Nathan's Lucubrations; on computers, music and the outdoors

19 11 2015

Thu, 19 Nov 2015

The Answer is Always Rebase

While I'm no expert on git, I've used it enough to have formed some opinions, and the first one is that people who call it "overly complicated" or "not user friendly" are wrong. This simple fact is not up for debate.

Where things get interesting is when you decide certain things like whether or not to have a linear history (via rebase) or to use merge commits in all their soul-crushing hairy glory. You might be able to guess where I stand on this matter, but let me just try to convince you, as others have tried to convince me:

Take the argument that merge --rebase will break your unit tests, and there's nothing you can do about it. While it is commendable to ensure that every commit builds and passes tests, the assertion that merge rebase will break tests irreperably is flatly not true. How do I know? Because, I merge-rebase all the time, and have a strict policy of all commits to the public repository (origin/master) will build and pass tests.

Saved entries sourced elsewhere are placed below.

Crystal, Space group, System, Theory, Remark, Substitution energy [eV]
Y3Ru3Ga8, #12, "platinum incorporated on the ruthenium sublattice (4-fold site), 1/6 substitution", optB88-vdW, doubtful: it includes the strain energy of another functional's geometry, -1.25
L12 PtNi3, #221, "aluminum incorporated on the nickel sublattice, 1/24 substitution", r2SCAN, -, -1.81
MgZn3Sn2O8, #12, "fluorine incorporated on the oxygen sublattice (next to 1 Mg, 2 Sn and 1 Zn), 1/16 substitution", SevenNet-0+D3(BJ) (machine-learned potential), -, 0.37
Ta2Sn2S7Se, #156, "arsenic incorporated on the sulfur sublattice (site 1 of 7), 1/28 substitution", r²SCAN+D3(BJ), -, 2.04
YIr2Si2, #67, "hafnium incorporated on the yttrium sublattice, 1/6 substitution", optB88-vdW, doubtful: it includes the strain energy of another functional's geometry, 1.19
wurtzite boron nitride, -, "fluorine incorporated on the nitrogen sublattice, 1/36 substitution", PBEsol, -, 6.66
gallium monophosphide, -, "rhenium incorporated on the gallium sublattice, 1/16 substitution", r²SCAN+D3(BJ), -, 2.38
γ-MoC, P-6m2, "Sn substituting for Mo, 1 in 18", r2SCAN, -, 5.41
ordered Sn0.125Ge0.25Si0.625, #25, "carbon incorporated on the germanium sublattice (site 2 of 2), 1/8 substitution", HSE06, doubtful: it includes the strain energy of another functional's geometry, 1.92
SrBi2O4, C2/m, "Br substituting for O (site 3 of 4), 1 in 16", HSE06+D3(BJ), doubtful: it includes the strain energy of another functional's geometry, 2.60
Ba2Cu4SnGe3, C222, "Sb substituting for Ge (4-fold site), 1 in 9", HSE06, -, -0.55
kagome-staircase nickel orthovanadate, -, "iridium incorporated on the vanadium sublattice, 1/4 substitution", r²SCAN+rVV10, -, 8.38
Cs2K2ZnSb2, #166, "tellurium incorporated on the antimony sublattice, 1/8 substitution", SG4, -, -0.25
Co2HfSi2, #139, "zinc incorporated on the cobalt sublattice, 1/10 substitution", HSE06, -, 1.72
Ti5Pd, #65, "tantalum incorporated on the titanium sublattice (site 2 of 3), 1/20 substitution", HSE06, -, 0.12
Ge2As2Te5, P-3m1, "Au substituting for Ge, 1 in 8", r²SCAN+rVV10, -, 0.17
Zr3Ti3NbN7, #8, "oxygen incorporated on the nitrogen sublattice (site 1 of 7), 1/21 substitution", BEEF-vdW, doubtful: it includes the strain energy of another functional's geometry, -1.89
MgCdSi2P4, #82, "bismuth incorporated on the cadmium sublattice, 1/4 substitution", PET-OMat-S (machine-learned potential), -, 1.87
LaZnSbS, #166, "scandium incorporated on the lanthanum sublattice, 1/8 substitution", r²SCAN+SOC, doubtful: it includes the strain energy of another functional's geometry, 1.28
Ba2WO5, #62, "cerium incorporated on the barium sublattice (site 1 of 2), 1/8 substitution", PBEsol, -, 0.57
Ti2TaCo3, #123, "hafnium incorporated on the titanium sublattice, 1/8 substitution", AM05, doubtful: it includes the strain energy of another functional's geometry, 0.41
stannite copper cadmium tin sulphide, -, "tellurium incorporated on the tin sublattice, 1/4 substitution", PBEsol, -, 2.13
CoHfF6, #225, "iron incorporated on the cobalt sublattice, 1/4 substitution", r2SCAN, "doubtful: the run may have ended in a false, metastable or unconverged electronic or spin state", -1.02
rock-salt SnSe, Fm-3m, "B substituting for Sn, 1 in 16", HSE06, doubtful, 1.87
Ti2AlC MAX phase, -, "germanium incorporated on the carbon sublattice, 1/8 substitution", r²SCAN+SOC, doubtful: it includes the strain energy of another functional's geometry, 4.25
Ti2Si3Nb2C7, #8, "tungsten incorporated on the niobium sublattice (site 2 of 2), 1/6 substitution", r2SCAN, -, 0.96
trigonal GST147, -, "rhodium incorporated on the antimony sublattice (site 1 of 2), 1/12 substitution", vdW-DF3-opt1, doubtful: it includes the strain energy of another functional's geometry, 0.17
Ca2SnO4, Pbam, "Na substituting for Ca, 1 in 8", r²SCAN+D3(BJ), -, 5.25
NaZr2AsTe2, R-3m, "Hf substituting for Zr, 1 in 8", MS0, doubtful: it includes the strain energy of another functional's geometry, 0.46
Al6BP7, #160, "arsenic incorporated on the phosphorus sublattice (site 4 of 7), 1/21 substitution", LDA, doubtful: it includes the strain energy of another functional's geometry, 0.40
Zr3Ni4Si4, #71, "hafnium incorporated on the zirconium sublattice (12-fold site), 1/9 substitution", PET-OMAD-S (machine-learned potential), -, 0.09
dititanium carbide, #141, "vanadium incorporated on the titanium sublattice, 1/16 substitution", vdW-DF-cx, doubtful: it includes the strain energy of another functional's geometry, 0.50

DFT results

Within DFT-PBE, a (11-20)-oriented film of CaSi$_2$ (approximately 10 Å thick, with La on the outermost Ca sites) is found to have a workfunction of 3.7 eV. Within DFT-PBE, a (001)-oriented film of ScAg$_2$ (approximately 14 Å thick, with Cu on the outermost Ag sites) is found to have a workfunction of 4.6 eV. Within rev-vdW-DF2, an atomically thin sheet of BiSbTa$_2$Se$_8$ is found to have a workfunction of 5.7 eV. A (110)-oriented film of InP (approximately 8 Å thick, with Ga on the outermost In sites) was studied in AM05, where its workfunction equals 5.1 eV. Aluminum incorporated on the germanium sublattice ($\mathrm{Al_{Ge}}$) (site 3 of 3) in a sheet of GeAs (dopant: Al, 5.56%) was studied in rev-vdW-DF2, where its workfunction equals 5.3 eV. Within PBEsol+D3(BJ)-ATM, an atomically thin sheet of WSSe [R3m, rhombohedral] (N = 5 layers) (remark: doubtful) is found to have a workfunction of 3.3 eV. The (0 1 0) surface plane of SrHfRu$_4$Si$_4$ [C2/m, monoclinic] (thickness t = 4.1 Å) was studied in DFT-PBEsol, where its workfunction equals 4.2 eV. The (11-20) surface plane of W$_6$Mo [R-3, rhombohedral] (thickness t = 17.9 Å) was studied in DFT-PBE, where its workfunction equals 4.4 eV. The (100) surface of NiSi [Pmmn] (9.0 Å film) was studied in PW91, where its workfunction equals 4.8 eV. In experiments on NiSi (Pnma), the work function is 4.82 eV. Within DFT-PBEsol, the (1 1 0) surface plane of FeCoB [Fmmm, orthorhombic] (thickness t = 5.3 Å) is found to have a workfunction of 4.5 eV. Within DFT-PBEsol, the (11-20) surface plane of ThPd$_2$H$_2$ [P6/mmm, hexagonal] (thickness t = 9.2 Å) is found to have a workfunction of 4.0 eV. The (11-20) surface plane of AgCrS$_2$ [R3m, rhombohedral] (thickness t = 3.5 Å) was studied in DFT-PBE, where its workfunction equals 4.9 eV. The (1 0 0) surface plane of SrCaGe [Pnma, orthorhombic] (thickness t = 8.2 Å) was studied in DFT-PBE, where its workfunction equals 2.3 eV. The (1 1 0) surface plane of tetragonal CrB (thickness t = 4.1 Å) was studied in r2SCAN+rVV10 (remark: doubtful), where its workfunction equals 5.1 eV. Experiment gives CrB (Cmcm) a work function of 3.02 eV (extrapolated to 0 K from linear high-temperature dependence). An atomically thin sheet of BiSbSTe$_2$ [R3m, rhombohedral] (N = 3 layers) was studied in PBE+D4 (remark: doubtful), where its workfunction equals 5.8 eV. The (1 1 0) surface plane of NbCo$_2$Al [P4/mmm, tetragonal] (thickness t = 7.8 Å) was studied in DFT-PBEsol, where its workfunction equals 4.5 eV. Within revPBE, the (1 1 1) surface plane of fcc Co (thickness t = 10.2 Å) is found to have a workfunction of 4.9 eV. Measurements on Co (fcc, Fm-3m) find a work function of 5 eV. Within optB88-vdW, a (10-10)-oriented film of SnCu (approximately 7 Å thick, with Bi on the outermost Sn sites) is found to have a workfunction of 4.6 eV. Within DFT-PBE, an atomically thin sheet of ordered Sn$_{0.5}$Si$_{0.5}$S$_{0.5}$Te$_{0.75}$Se$_{0.75}$ (remark: doubtful) is found to have a workfunction of 5.1 eV. The (1 0 0) surface plane of La$_3$Pb$_7$ [Cmmm, orthorhombic] (thickness t = 4.8 Å) was studied in DFT-PBEsol, where its workfunction equals 3.5 eV. The (1 1 0) surface plane of Nb (thickness t = 9.4 Å) was studied in DFT-PBEsol, where its workfunction equals 4.6 eV. In the lab, it shows a work function of 4.63 eV ((110) face). Within DFT-r2SCAN, the (0 1 0) surface plane of ordered Zr$_{0.5}$Ti$_{0.5}$Si [Pmc2$_1$, orthorhombic] (thickness t = 15.4 Å) is found to have a workfunction of 3.8 eV. Within DFT-r2SCAN, the (1 1 0) surface plane of TiTaGe$_2$Si$_2$ [F222, orthorhombic] (thickness t = 8.5 Å) is found to have a workfunction of 4.2 eV. Within DFT-PBEsol, the (1 0 0) surface plane of CoNi$_6$ [C2/m, monoclinic] (thickness t = 5.0 Å) is found to have a workfunction of 4.8 eV. Within DFT-PBEsol, the (10-10) surface plane of NiPt [R-3m, rhombohedral] (thickness t = 4.6 Å) is found to have a workfunction of 5.4 eV. An atomically thin sheet of ZrSeTe [P3m1, trigonal] (N = 3 layers) was studied in PBE+D3(BJ) (remark: doubtful), where its workfunction equals 4.9 eV. Within DFT-PBE, the (0 1 0) surface plane of MnP-type NiGe (thickness t = 8.7 Å) is found to have a workfunction of 4.6 eV. The (0 0 1) surface plane of W$_3$Mo$_4$ [C2/m, monoclinic] (thickness t = 15.7 Å) was studied in DFT-PBE, where its workfunction equals 3.8 eV. The (10-10) surface plane of WN [P6$_3$mc, hexagonal] (thickness t = 7.5 Å) was studied in DFT-PBEsol, where its workfunction equals 4.4 eV. Measurements on WN (phase not stated) find a work function of 5 eV (capacitor top electrode material). Within DFT-PBE, the (1 1 1) surface plane of Mo (thickness t = 4.5 Å) (remark: doubtful) is found to have a workfunction of 3.9 eV. Experiment gives it a work function of 4.3 eV (single crystal, (111) face, thermionic emission). Within DFT-PBEsol, the (11-20) surface plane of ordered SnS$_{0.5}$Se$_{0.5}$ [R-3m, rhombohedral] (thickness t = 6.2 Å) is found to have a workfunction of 4.2 eV. Within DFT-PBEsol, the (11-20) surface plane of Ni$_3$N [P6$_3$22, hexagonal] (thickness t = 6.9 Å) is found to have a workfunction of 4.3 eV.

And how do I accomplish this feat? Simple: rebase. The answer is always rebase. Made a typo in your commit message? Rebase (although this has handily been aliased to "commit --amend", it's still technically a rebase). Have a commit that reverts a commit immediately preceding it? Rebase-squash cancels them out. Have a commit with unit test for a feature implemented in the next commit? Rebase them into one.

So, just for more detail, here's a brief overview of my setup: Gerrit hooked up to Jenkins, where every commit must compile and pass over 300 unit/regression tests on six different build configurations between two compilers with every single warning as an error, on two operating systems, pass a wide variety of linters, and also have everything documented down to parameters and return values.

This setup doesn't allow for broken pushes, and if someone pushes something that passes all the automated tests and a human code reviews and accepts it, you will have to pull those changes down and replay your work on top of them. How do you do that? I'll give you a hint: it's one word and the output message from the command sounds similar to my last sentence (hint: it's rebase).

"But what if there's a conflict?" you say. If there's a conflict, then merge would have had a conflict to resolve as well, and at least you know that since you were slow on the draw, you have to change your code to accomodate the code that's already been accepted. "But what if upstream's changes break my changes?" you say. Well, then fix your changes. "But what if it breaks my new, as yet unaccepted tests?" If the previously pushed code is broken, treat it as a bugfix, fix it on a different branch, squash the test and fix into one commit with rebase, and push that, then switch to your original branch, rebase it on top of your bugfix/test change and continue working on your other changes. No matter what version control you use, there will be cases where you have to integrate your changes with other peoples' changes, and part of being a professional is handling this with grace (or just making your changes modular and isolated enough that they don't conflict in the first place).

Remember: in my system, any change is rejected if it breaks the tests. Therefore it's impossible to get a change in, merge or rebase, that will break the tests. If you're adding a new test to catch a bug, good! But sometimes that means you have to fix the bug, even if you didn't create it, and even if it didn't exist when you created the test.

So the real question becomes, if it works for both rebase and merge, why not use merge? Well, I'll admit this comes down to personal preference and aesthetics, but I feel with good justification: I don't care about every time a developer reverted an immediately preceding change because they tried something out and found out it didn't work or wasn't what they wanted. I don't want to see the often confused, muddled thought process that eventually made it's way to a working piece of code. That shouldn't be in the public repo, and I definitely don't want to have to bisect over it. I want a linear, coherent, cleaned up public repository history that I can quickly and easily bisect, without having to do exponential diving trips down different branches. You get a clean history by rebasing before pushing to the public repository.